Belfast Telegraph

Children as young as seven attack police as riot flares at rally

By Brendan McDaid

Children as young as seven or eight were involved in rioting at a dissident republican Easter commemoration.

The trouble in Londonderry on Monday raised the spectre of another generation of children in Northern Ireland becoming embroiled in violence.

In scenes reminiscent of the height of the Troubles, children of primary school age and young teenagers used bricks, bottles and stones to attack a moving convoy of PSNI Land Rovers near Derry's City Cemetery.

The attacks occurred at the Iniscarin Crescent entrance to the cemetery as a crowd of around 200, including men in paramilitary uniform, gathered for the 32 County Sovereignty Movement's annual wreath-laying ceremony and rally.

The youths, some wearing balaclavas or scarves to obscure their faces, showed no fear as they ran up to kick the slow-moving vehicles and thump the Perspex windows and side panels.

In one incident, a boy of around 10 managed to tear the wing mirror off one of the armoured vehicles.

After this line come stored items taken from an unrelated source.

Relaxed structures: Si/Si0.5625Ge0.40625Sn0.03125 on Si0.25Ge0.75(001)

Each layer is strained to the substrate's lattice, and an alloy is one quasirandom cell.

Bulk Si0.5625Ge0.40625Sn0.03125, strained in its (001) plane (13 Ge, 18 Si and 1 Sn atoms), relaxed in r2SCAN+rVV10:
32
Lattice="7.9139 0 0 0 7.9139 0 0 0 11.0247" pbc="T T T"
Sn 0.036 0.015 0.704
Ge 7.893 3.94 0.692
Si 3.973 3.965 0.723
Si 3.921 7.906 0.737
Ge 2.005 3.953 2.109
Si 5.907 3.982 2.083
Si 2.092 0 2.191
Ge 5.826 7.884 2.157
Si 2.008 1.964 3.497
Ge 5.909 2.016 3.499
Si 2.004 5.946 3.491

Police said the child violence was "a sad indictment" of the organisers and participants.

Officers had read out warnings that the gathering was illegal from inside one of the convoy vehicles as it did several laps of a roundabout. But these warnings went unheeded or unheard amid the shouts of youths and the barrage of missiles.

One such broadcast was also interrupted when the passenger door of a Land Rover was flung open by a youth.

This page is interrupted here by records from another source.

Relaxed structures: Fm-3m NdN(100) on P21/c TaON(100)

2 cells of NdN(100) on 1 of TaON(100), with [010] along [010]; the film is strained by +0.6% and −2.2% in the plane and +0.7% along its normal. The learned potential PET-MAD placed the film on the substrate, for up to three pairs of terminations. DFT then relaxed up to 6 Å on each side of the interface, with the rest of the substrate held and the rest of the film rigid, and the same atoms of each slab alone.

The interface (34 N, 18 Nd, 16 O and 16 Ta atoms), relaxed in r2SCAN+rVV10:
84
Lattice="5.0313 0 0 0 5.1739 0 0 0 56" pbc="T T F"
O 1.169 0.209 7.044
O 1.349 2.797 7.044
Ta 2.158 1.401 8.186
Ta 0.357 3.987 8.189
N 3.767 0.172 8.777
N 3.779 2.757 8.779
N 1.295 0.059 9.531
N 1.22 2.645 9.532
Ta 4.754 1.399 10.146
Ta 2.793 3.986 10.144
O 3.395 2.288 11.272
O 4.152 4.875 11.271
O 0.858 1.373 11.925
O 1.659 3.96 11.923
Ta 2.291 2.242 13.028
Ta 0.225 4.829 13.028
N 3.742 0.995 13.759
N 3.805 3.582 13.759
N 1.29 0.886 14.319
N 1.226 3.473 14.319
Ta 4.807 2.226 15.05
Ta 2.74 4.813 15.05
O 4.168 0.496 16.174
O 3.379 3.083 16.174
O 0.864 2.208 16.792
O 1.652 4.795 16.792
Ta 0.225 0.478 17.916
Ta 2.291 3.065 17.916
N 3.742 1.818 18.647
N 3.805 4.405 18.647
N 1.29 1.709 19.207
N 1.226 4.296 19.207
Ta 2.74 0.463 19.938
Ta 4.807 3.049 19.938
O 4.18 1.318 21.052
O 3.367 3.905 21.052
O 1.644 0.441 21.7
O 0.871 3.028 21.7
Ta 0.245 1.32 22.814
Ta 2.271 3.908 22.814
N 3.811 0.049 23.436
N 3.736 2.636 23.436
N 1.258 2.583 24.198
N 1.258 5.17 24.198
Ta 2.809 1.33 24.776
Ta 4.738 3.917 24.776
O 3.816 2.566 25.914
O 3.731 5.153 25.914
Nd 5.015 1.28 27.701
Nd 2.532 3.867 27.701
N 2.33 1.316 27.862
N 0.186 3.903 27.861
Nd 2.509 1.287 30.248
Nd 0.007 3.874 30.248
N 4.996 1.293 30.251
N 2.551 3.88 30.251
Nd 0 1.292 32.831
N 2.516 1.292 32.831
N 0 3.879 32.831
Nd 2.516 3.879 32.831
N 0 1.292 35.421
Nd 2.516 1.292 35.421
Nd 0 3.879 35.421
N 2.516 3.879 35.421
Nd 0 1.292 38.012
N 2.516 1.292 38.012
N 0 3.879 38.012
Nd 2.516 3.879 38.012
N 0 1.292 40.603
Nd 2.516 1.292 40.603
Nd 0 3.879 40.603
N 2.516 3.879 40.603
Nd 0 1.292 43.193
N 2.516 1.292 43.193
N 0 3.879 43.193
Nd 2.516 3.879 43.193
Nd 2.515 1.291 45.869
Nd 0 3.877 45.869
N 0.003 1.296 45.979
N 2.519 3.883 45.979
N 2.52 1.292 48.359
N 0.004 3.879 48.359
Nd 0.002 1.292 48.488
Nd 2.518 3.879 48.488

The strained slab of Fm-3m NdN(100) alone (18 N and 18 Nd atoms), relaxed in r2SCAN+rVV10:
36
Lattice="5.0313 0 0 0 5.1739 0 0 0 34.56" pbc="T T F"
Nd 0 1.299 6.994
Nd 2.515 3.886 6.994
N 2.515 1.303 7.093
N 0 3.89 7.093
N 0 1.301 9.454
Nd 2.515 1.298 9.506
Nd 0 3.885 9.506
N 2.515 3.888 9.454
Nd 0 1.3 12.098
N 2.515 1.3 12.098
N 0 3.886 12.098
Nd 2.515 3.886 12.098
N 0 1.3 14.689
Nd 2.515 1.3 14.689
Nd 0 3.886 14.689
N 2.515 3.886 14.689
Nd 0 1.3 17.279
N 2.515 1.3 17.279
N 0 3.886 17.279
Nd 2.515 3.886 17.279
N 0 1.3 19.87
Nd 2.515 1.3 19.87
Nd 0 3.886 19.87
N 2.515 3.886 19.87
Nd 0 1.3 22.461
N 2.515 1.3 22.461
N 0 3.886 22.461
Nd 2.515 3.886 22.461
Nd 2.515 1.298 25.136
Nd 5.031 3.885 25.136
N 0.003 1.304 25.247
N 2.518 3.891 25.247
N 2.52 1.3 27.626
N 0.004 3.887 27.626
Nd 0.002 1.3 27.755
Nd 2.518 3.887 27.755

The violent scenes broke out before the Easter commemoration got under way on Monday afternoon.

Hundreds of people turned up for what the PSNI on Monday night claimed was "a small-scale event".

The trouble started at around 2pm when a number of parked police Land Rovers were forced to move off after coming under attack before the more widespread rioting broke out.

Violence also flared briefly during the ceremony itself, which was held at a republican memorial statue of Cuchulainn near the top of the cemetery.

As the Irish Proclamation was read out, a police Land Rover was spotted parked in a residential street which looks down on the cemetery.

A police officer was witnessed filming the ceremony. But he was forced to retreat to the vehicle when a petrol bomb landed beside him.

The police vehicle left the area after it came under a barrage of bricks and missiles.

Despite the episodes on Monday, no one was injured and there had been no arrests as of Monday night.

A PSNI spokesman said they would now begin an investigation into events at the rally.

He said: "Police will be making further inquiries following an illegal parade which took place as part of a small-scale event in the City Cemetery this afternoon.

"Officers issued two verbal warnings to those taking part in the illegal procession.

"While the event passed off without incident, it was extremely concerning to see children, some of whom looked to be under the age of 10, throwing stones at police vehicles. It is a sad indictment on those who organised and were in attendance that this was allowed to happen."